The Appellate Court overturned the Code of Ethics charge brought against Barbara Tulop by the Office of the Special Prosecutor, throwing out the fine of $67,602.08 but affirming charges of tax and business license violations.
In a 17-page Appellate decision, the Court made two important rulings which will have an impact on some of the pending Code of Ethics and tax violation cases. On the Code of Ethics charge, the Court ruled in favor of Tulop, stating that merely depositing money into a bank account does not make this “income” and a “bank account” is not a “source of income”. “We conclude that while the monies that one receives from others qualifies as ‘income’ and must be reported consistent with the provisions of § 605 ( c ) (1), the mere depositing of these monies into a bank account does not make them ‘income’ for a second time triggering a second and duplicative reporting requirement. Nor is a ‘bank account’ a ‘source of income.’” The charge and its fine of $67,602 were dismissed.
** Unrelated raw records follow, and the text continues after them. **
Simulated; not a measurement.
{"formula": "LiTaO3", "space_group": "Pnma", "property": "core-level shift in X-ray photoemission", "of": {"line": "Li 1s", "reference": "lithium, in space group 229"}, "method": {"name": "r²SCAN without spin–orbit coupling, with a core electron taken out of one atom in a supercell of 80 atoms, and the valence electrons relaxed (ΔSCF). Our own script subtracts the reference crystal's result", "program": "VASP 6.6.1, with our DFT code and pydefect 0.10.1 for a charged supercell's images", "known_error": "In our tests on 16 lines of oxides with a gap, 11 shifts were 0.4 to 1.5 eV above the measured ones, by 1.1 on average, and the others, which were Ti's and those of the narrow-gap Bi₂O₂Se, were up to 0.8 below them."}, "notes": ["The hole leaves the supercell charged. The screening part includes a correction of +0.49 eV for its periodic images, with the electrons' permittivity of 3.5 to 5.4 that our DFT code gives in r²SCAN.", "Counted from the valence band's top, as the known error's measurements of such crystals are too, a shift tells as much of that top as of the atom's charge. Counted from the Fermi level, as most spectra are, the line would lie higher by up to that top's real distance from the conduction band. The top is r²SCAN's, whose error differs between kinds of state, so a small shift between two crystals with unlike tops may be the functional's.", "A positive shift is a higher binding energy than the reference's. The initial-state part is from the level's depth in the ground state, and the screening part is positive where the hole is screened less well than in the reference. Satellites, vibrations and surfaces are left out.", "The level's depth is from the crystal's own cell, and the screening part from two runs of the supercell with the same settings, with the hole and without. There the hole's atom is a species of its own, and the others may have softer PAW files.", "The reference was calculated at its measured structure.", "The remaining notes are on the crystal's structure and ground state.", "In a wide-gap oxide of Ti, V, Nb, Ta, Mo or W, the gap in r²SCAN is typically 0 to 15% below the measured edge of absorption, by our tests."], "values": {"binding_energy_from_the_valence_band_top_eV": 52.39, "binding_energy_shift_eV": -2.31, "initial_state_part_eV": -4.5, "screening_part_eV": 2.19, "counted_from": "the valence band's top", "reference_counted_from": "the Fermi level"}, "structure": {"cell": {"a": 5.076, "b": 8.499, "c": 4.702}, "sites": [["Li", "4a", 0, 0, 0], ["Ta", "4c", 0.0564, 0.25, 0.4431], ["O", "4c", 0.3917, 0.25, 0.6924], ["O", "8d", 0.2022, 0.6023, 0.7068]], "relaxed_in": "r²SCAN", "starting_structure": "a calculated one from the Materials Project"}, "ground_state": {"method": "r²SCAN", "program": "our DFT code", "energy_above_hull_meV_per_atom": 111, "magnetic_order": "none"}, "notes_on_the_results": {"notes": ["The remaining notes are on the crystal's structure and ground state.", "The crystal lies 111 meV per atom above another structure of this formula, a measured one (COD 2101846) in space group R3c."]}, "run_times": {"this_property": ["Our DFT code, r²SCAN DFPT permittivity and Born charges with their ground state (20 atoms, 48 k-points, further k-points of its own for the field's response): 10 s on 16 vCPUs (AMD EPYC).", "pydefect, image-charge correction: 1 s on 4 vCPUs (AMD EPYC).", "Its runs, timed or not, include those on its reference."]}}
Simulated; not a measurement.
{"formula": "MgHfPd6", "space_group": "P4/mmm", "property": "orbital make-up of the electronic states", "method": {"name": "r²SCAN, with Löwdin's projections of the states", "program": "our DFT code", "known_error": "In our tests on 61 crystals, our DFT code and VASP agreed within 0.05 eV on a centre and 1 point on a share nine times in ten, but another choice of orbitals often changes a share by 10 to 60% of itself, and typically moves a centre by 0.1 eV, or by 0.3 for an early metal's d and 0.7 for a metal's p."}, "notes": ["Our DFT code projects the states on free atoms' orbitals, made orthogonal by Löwdin's method, and our own script averages over energy, so counts and shares are approximate.", "A shell's centre is the mean energy of the middle 80% of its filled states, over all its element's atoms, and its marks are the means around their 10% and 90% points. Its count includes its share of the bonds, so a formally empty shell has one too.", "Energies are from the Fermi level, and states are counted down to −12 eV, or −17 for Hf 5d. A shell may have gaps between its marks, so its centre is a mean and needn't be a level. Weight in a distant band can pull a mark far out, and the centre too.", "Densities of states are of both spins, and are converged to about 5%, except beside narrow peaks and in dips. Those at the Fermi level are averaged over about 0.1 eV, so beside a steep edge they take in its tail.", "The rest of the states lies in shells that aren't named, such as most elements' outer s, or in no orbital, as between the atoms. Most metals' empty p shells aren't projected on, so their neighbours' counts and shares take in part of that weight.", "These states are calculated without spin–orbit coupling, which would split Hf 5d."], "values": {"filled_shells": {"Hf 5d": {"electrons_per_atom": 2.7, "centre_eV": -3.06, "lower_mark_eV": -4.9, "upper_mark_eV": -0.6}, "Pd 4d": {"electrons_per_atom": 9.4, "centre_eV": -2.71, "lower_mark_eV": -4.5, "upper_mark_eV": -0.9}}, "states_at_the_fermi_level_per_eV_per_atom": 0.64, "mean_states_per_eV_per_atom_in_ranges_from_the_fermi_level": {"−1.5 to 0 eV": 1.15, "−0.3 to 0 eV": 0.97, "0 to 0.3 eV": 0.4, "0 to 1.5 eV": 0.17}, "shares_at_the_fermi_level_percent": {"Pd 4d": 69, "Hf 5d": 10, "the rest": 21}, "states_at_the_fermi_level_per_eV_per_atom_of_its_element": {"Hf 5d": 0.49, "Pd 4d": 0.59}}, "structure": {"cell": {"a": 3.971, "c": 7.875}, "sites": [["Mg", "1a", 0, 0, 0], ["Hf", "1b", 0, 0, 0.5], ["Pd", "1c", 0.5, 0.5, 0], ["Pd", "1d", 0.5, 0.5, 0.5], ["Pd", "4i", 0, 0.5, 0.251]], "relaxed_in": "r²SCAN", "starting_structure": "a calculated one from the Alexandria database"}, "ground_state": {"method": "r²SCAN", "program": "our DFT code", "energy_above_hull_meV_per_atom": 0, "magnetic_order": "none"}, "notes_on_the_results": {"notes": ["Within 1.5 eV of the Fermi level the density of states, per eV and atom and averaged over about 0.1 eV, is highest (1.89) at the lower end of that range. Within 1.5 eV of the Fermi level it is lowest (0.074) at +0.85 eV."]}, "run_times": {"this_property": ["Our DFT code, r²SCAN single point with density of states (8 atoms, 405 k-points, 2,601-point k-mesh for the density of states): 16 s on 16 vCPUs (AMD EPYC)."]}}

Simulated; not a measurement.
{"formula": "ZnFeNpO6", "space_group": "P-31c", "property": "altermagnetism and spin splitting", "method": {"name": "r²SCAN+U (U = 2.5 eV on Fe and 1 eV on Np)", "program": "dft", "known_error": "Its classing of a given order agreed with a second analysis for all 137 antiferromagnets in our tests, so it is as sure as the calculated order and structure."}, "notes": ["These values belong to the calculated collinear order, which may well not be the real one, and another order would have others.", "The values leave out spin–orbit coupling.", "The remaining notes are on the crystal's structure and ground state.", "In our tests on oxides, the gap in r²SCAN with a U missed measured ones by 0.5 eV on average, and was about as often too wide as too narrow.", "With spin–orbit coupling a gap in r²SCAN+U is usually too narrow, so it needn't be nearer the real one than the gap without.", "r²SCAN+U can choose the wrong magnetic order, or give one to a crystal that really has none."], "caution": "The crystal's structure or ground state is in some doubt; see the notes after the results.", "values": {"is_altermagnet": false, "largest_spin_moment_within_a_sphere_μB": 4.02, "best_other_order_less_best_altermagnet_meV_per_magnetic_atom": -8.4}, "structure": {"cell": {"a": 5.164, "c": 8.954}, "sites": [["Zn", "2c", "1/3", "2/3", 0.25], ["Fe", "2b", 0, 0, 0], ["Np", "2d", "2/3", "1/3", 0.25], ["O", "12i", 0.0115, 0.3341, 0.6268]], "relaxed_in": "r²SCAN+U (U = 2.5 eV on Fe and 1 eV on Np)", "starting_structure": "a calculated one from the Alexandria database"}, "ground_state": {"method": "r²SCAN+U", "program": "dft", "energy_above_hull_meV_per_atom": 159, "magnetic_order": "antiferromagnetic"}, "notes_on_the_results": {"notes": ["In the calculated order, spins are opposed in all of the Fe–Fe pairs at 4.48 Å and in 2/3 at 5.16 Å. The real crystal's pattern can be another.", "It isn't an altermagnet, since a translation takes one spin's atoms to the other's, which makes the two spins' bands the same at every k-point. Of the orders that were searched, the best altermagnet lies 8.4 meV per Fe higher. That compares the best order of each sort on the structure and k-points of the search's rougher runs, and so leaves out what each gains by relaxing.", "The remaining notes are on the crystal's structure and ground state.", "The ground state's band edges weren't searched for again with spin–orbit coupling, so its gap with that may be too wide."]}}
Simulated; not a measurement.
{"formula": "Sr6ZrO8", "space_group": "Fm-3m", "property": "band gap under pressure", "method": {"name": "r²SCAN, from cells of slightly less and more volume with the shape and atoms relaxed, at 0 K", "program": "dft", "known_error": "In our tests of r²SCAN on nine mostly stiff crystals without moments, the gap's dE/d ln V was on average 1.0 eV from the measured one and its dE/dP 7 meV per GPa, though a soft crystal's error per GPa can be many times that."}, "notes": ["The remaining notes are on the crystal's structure and ground state.", "The gap in r²SCAN is typically 20 to 30% too narrow, by our tests."], "caution": "Some of these results are doubtful; see the notes after them.", "structure": {"cell": {"a": 10.145}, "sites": [["Sr", "24d", 0, 0.25, 0.25], ["Zr", "4a", 0, 0, 0], ["O", "8c", 0.25, 0.25, 0.25], ["O", "24e", 0.211, 0, 0]], "relaxed_in": "r²SCAN", "starting_structure": "a calculated one from the Alexandria database"}, "values": {"gap_slope_with_pressure_meV_per_GPa": null, "gap_slope_with_log_volume_eV": null, "least_direct_gap_slope_with_log_volume_eV": null, "hydrostatic_bulk_modulus_GPa": 92.9}, "ground_state": {"method": "r²SCAN", "program": "dft", "energy_above_hull_meV_per_atom": 19, "band_gap_eV": 4.33, "magnetic_order": "none"}, "notes_on_the_results": {"notes": ["With 2% less and more volume (steps of 0.02 in ln V), and the shape and atoms relaxed, the pressure changes by +1.94 and −1.77 GPa, which is a bulk modulus of 92.9 GPa.", "The r²SCAN gap changes by +74 meV when squeezed and by −124 meV when stretched. Those make no single slope. The squeezed side alone gives a dE/d ln V of −3.69 eV and the stretched side −6.22, and neither counts as a result.", "The least direct gap changes by +77 meV when squeezed and by −126 meV when stretched. Those make no single slope. The squeezed side alone gives a dE/d ln V of −3.83 eV and the stretched side −6.29, and neither counts as a result."]}, "run_times": {"this_property": ["r²SCAN relaxation in a fixed cell, 3 runs (15 atoms, 6×6×6 k-mesh): from 5 s (1 step) to 6 s (3 steps) on 16 vCPUs (AMD EPYC), summing to 17 s.", "r²SCAN single point with band energies, 3 runs (15 atoms, 4×4×4 k-mesh, bands at 8 k-points): 4 to 8 s each on 4 vCPUs, summing to 19 s.", "Together these used 5.8 vCPU-minutes."]}}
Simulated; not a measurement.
{"formula": "Na2LiAu3", "space_group": "P6_3/mmc", "property": "band gap", "method": {"name": "HSE06, without phonons or spin–orbit coupling", "program": "dft", "known_error": "In our tests HSE06 closed several narrow gaps, of up to 0.3 eV, and an optical one of 0.75 eV. A zero can also be false where the real crystal has a lower symmetry."}, "values": {"band_gap_eV": 0.0, "band_gap_with_spin_orbit_eV": null}, "structure": {"cell": {"a": 5.567, "c": 8.586}, "sites": [["Na", "4f", "1/3", "2/3", 0.0691], ["Li", "2a", 0, 0, 0], ["Au", "6h", 0.832, 0.664, 0.25]], "relaxed_in": "r²SCAN", "starting_structure": "a calculated one from the Materials Project"}, "ground_state": {"method": "r²SCAN", "program": "dft", "energy_above_hull_meV_per_atom": 0, "band_gap_eV": 0.0, "band_gap_with_spin_orbit_eV": 0.0, "magnetic_order": "none"}, "notes_on_the_results": {"notes": ["HSE06 with spin–orbit coupling wasn't run, since so plain a metal would have no gap with it either."]}, "run_times": {"this_property": ["HSE06 single point with band energies (12 atoms, 100 k-points, bands at 4 k-points): 84 s on 16 vCPUs (AMD EPYC)."]}}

Having reversed the lower court’s Code of Ethics conviction and fine, the Appellate Court said, “Having reversed Barbara Tulop’s conviction on Count two, we remand the matter for resentencing because in light of the reversed conviction, the Trial Division may now ‘have a different view of what constitutes an appropriate overall sentence in this case.’”
On the tax violation charge, Appellate upheld the lower court decision ruling that the prosecutors are not required to inform delinquent tax payers before filing criminal charges against them. “Nothing in our laws or Constitution prohibits prosecutors from ‘unilaterally filing criminal charges for tax code violations’,” the decision states. Tulop was held liable on misdemeanor charges of tax and business license violations and remanded for sentencing.
In 2020, the Special Prosecutor charged Barbara Tulop, a member of the Foreign Investment Board, and her family with Code of Ethics and Unified Tax Act violations. In the 10 charges filed, it alleges that Mrs. Tulop failed to disclosed her income from lease rental and failed to file a business license for lease rental and pay taxes on income from lease rental. Mrs. Tulop was cleared of Misconduct in Office at the Trial Court but was convicted for Code of Ethics and Tax Act violations.
She appealed these convictions. Appellate Court overturned Code of Ethics conviction and the fine was thrown out, but Tax Act violations were confirmed and remanded for sentencing.